▶ Tasks to carry out:
**a.** Do these statements agree with the Bigfoot novel review below? Answer yes or no for each and quote the deciding words: (i) a journalist provides the framing narration; (ii) in the novel, the president raised the U.S. Geological Survey's budget; (iii) the novel also serves as a guide to survival.
**b.** Which character types populate the "high-tech hideaway," according to the Bigfoot novel review? List them all.

Are we not men? We are—well, ask Bigfoot, as Brooks does in this delightful yarn, following on his bestseller World War Z(2006).

A zombie apocalypse is one thing. A volcanic eruption is quite another, for, as the journalist who does a framing voice-over narration for Brooks’ latest puts it, when Mount Rainier popped its cork, “it was the psychological aspect, the hyperbole-fueled hysteria that had ended up killing the most people.” Maybe, but the sasquatches whom the volcano displaced contributed to the statistics, too, if only out of self-defense. Brooks places the epicenter of the Bigfoot war in a high-tech hideaway populated by the kind of people you might find in a Jurassic Park franchise: the schmo who doesn’t know how to do much of anything but tries anyway, the well-intentioned bleeding heart, the know-it-all intellectual who turns out to know the wrong things, the immigrant with a tough backstory and an instinct for survival. Indeed, the novel does double duty as a survival manual, packed full of good advice—for instance, try not to get wounded, for “injury turns you from a giver to a taker. Taking up our resources, our time to care for you.” Brooks presents a case for making room for Bigfoot in the world while peppering his narrative with timely social criticism about bad behavior on the human side of the conflict: The explosion of Rainier might have been better forecast had the president not slashed the budget of the U.S. Geological Survey, leading to “immediate suspension of the National Volcano Early Warning System,” and there’s always someone around looking to monetize the natural disaster and the sasquatch-y onslaught that follows. Brooks is a pro at building suspense even if it plays out in some rather spectacularly yucky episodes, one involving a short spear that takes its name from “the sucking sound of pulling it out of the dead man’s heart and lungs.” Grossness aside, it puts you right there on the scene.

A tasty, if not always tasteful, tale of supernatural mayhem that fans of King and Crichton alike will enjoy.

▶ Provided material:
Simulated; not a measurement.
{"property": "binding energies and charge levels of a defect pair", "host": "zinc-blende GaAs", "formula": "GaAs", "space_group": "F-43m", "defect": "As on a site of Ga next to Se on a site of As", "symbol": "As_Ga–Se_As", "method": "The defects' values and the gaps are calculated by DFT, and not measured. The main ones are the hybrid HSE06's, with r²SCAN's beside them where those were obtained. The program is the DFT code, a plane-wave PAW code, at 420 eV, with one mean-value k-point in each supercell. In every functional the cell is held at r²SCAN's lattice, and the host's sites and the distances between them are r²SCAN's. At each charge r²SCAN relaxed many starts in the small cell (sites, bonds made or broken, spins and random moves), and the best of those in the main cell. HSE06 then relaxed the best few at the charges that might be stable, with further starts where a carrier might settle on one atom. In the main cell the lowest states' energies add r²SCAN's change from that k-point to a 2×2×2 mesh. Charged cells have Kumagai and Oba's correction (Phys. Rev. B 89, 195205), by our own code, with the static permittivity. Band edges are the perfect crystal's in the same functional, a hybrid's from a coarse mesh plus r²SCAN's change to a fine one, and they aren't shifted to the measured gap. As a check of the size, r²SCAN's lowest structures were relaxed again in the large cell. There is no spin–orbit coupling, dispersion term or vibrational energy. Each run's spin is collinear and fixed. Open shells with no net spin were tried only on dangling bonds in a covalent crystal, or where some moments had turned over by themselves. Holes on separate anions were mostly tried only with parallel spins, so their net spin is undecided.", "known_error": "Against 60 measured levels of pairs, most of them in Si and none a deep one in an oxide, this method's HSE06 missed by 0.09 eV on average and by at most 0.42, so close levels or spins may be in the wrong order, and 14 of the 60 came out metastable or at or beyond a band's edge. Against 18 measured binding energies HSE06 missed by 0.21 eV on average and by at most 0.74, nearly always binding too strongly. Other functionals' values weren't checked against measurements. Levels in wide-gap oxides and nitrides are probably less sure, since they move with the share of exact exchange. The large cell moved about 95% of r²SCAN's levels and bindings by 0.09 eV or less, though it tends to move a layered host's further. Searching 61 defects again, with three times the random moves, found a lower state in HSE06 for 5 of them, by 0.2 to 0.5 eV, and at 7 of 183 stable charges.", "definitions": "The two parts are nearest neighbours of their kinds of site, and an interstitial lies beside its partner or on an atom beside it. A binding energy is the separate parts' energy less the pair's, so it's positive where they attract. At a fixed charge the parts share it in the cheapest way that their counted states allow, which may leave a hole (h⁺) or an electron (e⁻) to the crystal. At a given Fermi level each has its own stable charge, and electrons come and go at that level. A neutral defect is the lowest of its neutral state and its charged ones with their carriers given to the crystal, at the band's edge or self-trapped. Each charge has the lowest sites, shape and spin that were found for it, so a level may join states on unlike sites. Levels are thermodynamic. Stable charges, structures and unlabelled values are HSE06's. A level at or just beyond an edge is of a localised state, and may lie inside the real gap, above all where HSE06's is too narrow. Another functional's values are for the same charges, from its own valence band, and may lie outside its own gap. They're left out where no such state was obtained in it, or its lowest isn't counted. A state isn't counted if a carrier has over 30% of its weight spread on the far half of the atoms, so shallow, hydrogen-like levels are missing, and such a donor or acceptor shows as charged across the gap. Nor is one in which the host breaks down at an extreme charge, by joining its anions with more holes than the parts bring or by further atoms leaving their sites, though most that have a milder charge's shape do count, as do most pairs with v_O at +2. Such states weren't searched in full. A state's energy is its cell's less the perfect cell's, with its electrons exchanged at the valence band's top and no reservoir for its atoms. Its nearest atoms are in Å from its middle. An atom's moment is the spin in its share of the cell, which can be a neighbour's dangling bond's. A small v is a vacancy.", "notes_with_values_in_HSE06_unless_they_name_another_method": [], "band_gap_eV": {"HSE06": 1.35, "r2SCAN": 0.96}, "binding_energies": {"at_fixed_charge": [{"reaction": "As_Ga(0) + Se_As(+1) → As_Ga–Se_As(+1)", "binding_eV": {"HSE06": 0.63, "r2SCAN": 0.54, "r2SCAN_in_the_large_cell": 0.56}}], "by_fermi_level_in_HSE06": [{"fermi_level": "the valence band's top", "reaction": "As_Ga(+2) + Se_As(+1) + 2 e⁻ → As_Ga–Se_As(+1)", "binding_eV": {"HSE06": -0.71}}, {"fermi_level": "mid-gap", "reaction": "As_Ga(+1) + Se_As(+1) + e⁻ → As_Ga–Se_As(+1)", "binding_eV": {"HSE06": 0.45}}, {"fermi_level": "the conduction band's bottom", "reaction": "As_Ga(0) + Se_As(+1) → As_Ga–Se_As(+1)", "binding_eV": {"HSE06": 0.63}}], "between_neutral_defects_in_HSE06": {"binding_eV": {"HSE06": 0.63}, "with_their_carriers_in_the_crystal": ["As_Ga–Se_As(+1)", "Se_As(+1)"]}}, "stable_charges_in_HSE06": [1], "charge_transition_levels": [], "levels_at_or_just_beyond_an_edge_in_HSE06": [{"transition": "(+1/-1)", "above_valence_band_eV": {"HSE06": 1.41, "r2SCAN": 1.19, "r2SCAN_in_the_large_cell": 1.19}, "below_conduction_band_in_HSE06_eV": -0.06}], "parts_alone": {"As_Ga": {"stable_charges_in_HSE06": [2, 1, 0], "charge_transition_levels": [{"transition": "(+2/+1)", "above_valence_band_eV": {"HSE06": 0.49, "r2SCAN": 0.2, "r2SCAN_in_the_large_cell": 0.22}, "below_conduction_band_in_HSE06_eV": 0.86}, {"transition": "(+1/0)", "above_valence_band_eV": {"HSE06": 0.85, "r2SCAN": 0.6, "r2SCAN_in_the_large_cell": 0.61}, "below_conduction_band_in_HSE06_eV": 0.49}]}, "Se_As": {"stable_charges_in_HSE06": [1], "charge_transition_levels": []}}, "states": [{"method": "HSE06, with r²SCAN's change to the finer mesh in its energy", "charge": 3, "stable_for_fermi_levels_eV": null, "net_spin_μB": 0, "structure": "One As lies on a 4-fold site of Ga, with 3 As at 2.46 to 2.47 Å and 1 Se at 2.50 Å. One Se lies on a 4-fold site of As, with 1 As at 2.50 Å and 3 Ga at 2.65 to 2.66 Å. Those two atoms are 2.50 Å apart.", "energy_eV": {"HSE06": -1685.453}, "of_which_Kumagai_Oba_correction_eV": 0.815}, {"method": "HSE06, with r²SCAN's change to the finer mesh in its energy", "charge": 2, "stable_for_fermi_levels_eV": null, "net_spin_μB": 1, "structure": "One As lies on a 4-fold site of Ga, with 3 As at 2.46 Å and 1 Se at 2.83 Å. One Se lies on a 4-fold site of As, with 3 Ga at 2.52 Å and 1 As at 2.83 Å. Those two atoms are 2.83 Å apart. Its largest moments, in μB, are 0.28 on Se and 0.24 on As.", "energy_eV": {"HSE06": -1685.794}, "of_which_Kumagai_Oba_correction_eV": 0.37}, {"method": "HSE06, with r²SCAN's change to the finer mesh in its energy", "charge": 1, "stable_for_fermi_levels_eV": [0.0, 1.35], "net_spin_μB": 0, "structure": "One Se lies 0.55 Å from a 4-fold site of As, with 3 Ga at 2.45 Å and 1 As at 3.03 Å. One As lies on a 4-fold site of Ga, with 3 As at 2.47 to 2.48 Å and 1 Se at 3.03 Å. Those two atoms are 3.03 Å apart.", "energy_eV": {"HSE06": -1685.899}, "of_which_Kumagai_Oba_correction_eV": 0.099, "nearest_atoms": ["Se 0.87 0.89 0.87", "As -0.87 -0.89 -0.87", "Ga 2.10 2.11 -0.85", "Ga -0.86 2.11 2.10", "Ga 2.10 -0.85 2.10", "As 0.47 -2.35 -2.35", "As -2.35 -2.35 0.47", "As -2.34 0.47 -2.34"], "next_state_found": {"method": "HSE06, with r²SCAN's change to the finer mesh in its energy", "higher_by_eV": {"HSE06": 0.14}, "net_spin_μB": 0, "structure": "One As lies between the sites, with 3 As at 2.45 Å and 3 Ga at 3.09 Å. One Se lies on a 4-fold site of As, with 3 Ga at 2.48 Å. A 4-fold site of Ga is empty, 1.36 Å from the As and 2.40 Å from the Se. Those two atoms are 3.77 Å apart."}}, {"method": "HSE06, with r²SCAN's change to the finer mesh in its energy", "charge": 0, "stable_for_fermi_levels_eV": null, "net_spin_μB": 1, "structure": "One As lies between the sites, with 3 As at 2.50 Å and 3 Ga at 3.22 Å. One Se lies on a 4-fold site of As, with 3 Ga at 2.48 Å. A 4-fold site of Ga is empty, 1.10 Å from the As and 2.42 Å from the Se. Those two atoms are 3.52 Å apart. Its largest moments, in μB, are 0.33 on As, 0.12 on As, 0.12 on As and 0.12 on As.", "energy_eV": {"HSE06": -1684.426}, "of_which_Kumagai_Oba_correction_eV": 0}, {"method": "HSE06, with r²SCAN's change to the finer mesh in its energy", "charge": -1, "stable_for_fermi_levels_eV": null, "net_spin_μB": 0, "structure": "One Se lies 0.99 Å from a 4-fold site of As, with 3 Ga at 2.43 to 2.51 Å and 1 As at 3.11 Å. One As lies 0.73 Å from a 4-fold site of Ga, with 3 As at 2.46 to 3.06 Å, 1 Ga at 2.53 Å and 1 Se at 3.11 Å. Those two atoms are 3.11 Å apart.", "energy_eV": {"HSE06": -1683.078}, "of_which_Kumagai_Oba_correction_eV": 0.072}], "search": {"charges_tried": [-3, -2, -1, 0, 1, 2, 3, 4, 5], "r2SCAN_relaxations_in_the_small_cell": 377, "r2SCAN_relaxations_in_the_main_cell": 45, "HSE06_relaxations": 16}, "host_crystal": {"lattice": "relaxed in r²SCAN", "primitive_cell_Å": ["2.8335 -2.8335 0.0000", "-2.8335 0.0000 -2.8333", "2.8335 2.8335 0.0000"], "atoms_Å": ["Ga 0.0000 0.0000 0.0000", "As 1.4167 -1.4167 -1.4167"], "static_permittivity_in_r2SCAN_xx_yy_zz": [13.6, 13.6, 13.6], "supercells": {"small": {"atoms": 64, "nearest_image_Å": 11.3}, "main": {"atoms": 216, "nearest_image_Å": 17.0, "matrix": [[3, 6, 3], [3, 0, 3], [3, 0, -3]], "k_point": [0.23, -0.23, -0.25]}, "large": {"atoms": 440, "nearest_image_Å": 23.7}}}, "run_times": ["search of many r²SCAN relaxations, four at a time, in the small cell, 13 runs (64 atoms): 675 to 2,508 s each on 16 vCPUs (AMD EPYC, Intel Xeon).", "r²SCAN relaxation, in the main cell: 72 s on 32 vCPUs (AMD EPYC).", "r²SCAN relaxation, in the main cell, 46 runs: 7 to 28 s each on one H100.", "HSE06 band edges, in the primitive cell (2 atoms): 15 s on 32 vCPUs (AMD EPYC).", "r²SCAN band edges, in the primitive cell, 2 runs (2 atoms): 6 to 25 s each on 32 vCPUs (AMD EPYC).", "HSE06 relaxation, in the main cell, 17 runs: 16 to 60 s each on one H100.", "r²SCAN single point, in the main cell on 2×2×2 k-points: 273 s on 32 vCPUs (AMD EPYC).", "r²SCAN single point, in the main cell on 2×2×2 k-points, 28 runs: 11 to 22 s each on one H100.", "r²SCAN single point, in the main cell, 10 runs: 5 to 8 s each on one H100.", "r²SCAN relaxation, in the large cell, 6 runs: 14 to 38 s each on one H100."]}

▶ Answer section:
**a.**
(i) Yes: "the journalist who does a framing voice-over narration."
(ii) No: "had the president not slashed the budget of the U.S. Geological Survey."
(iii) Yes: "the novel does double duty as a survival manual."

**b.**
- The schmo who doesn’t know how to do much of anything but tries anyway
- The well-intentioned bleeding heart
- The know-it-all intellectual who turns out to know the wrong things
- The immigrant with a tough backstory and an instinct for survival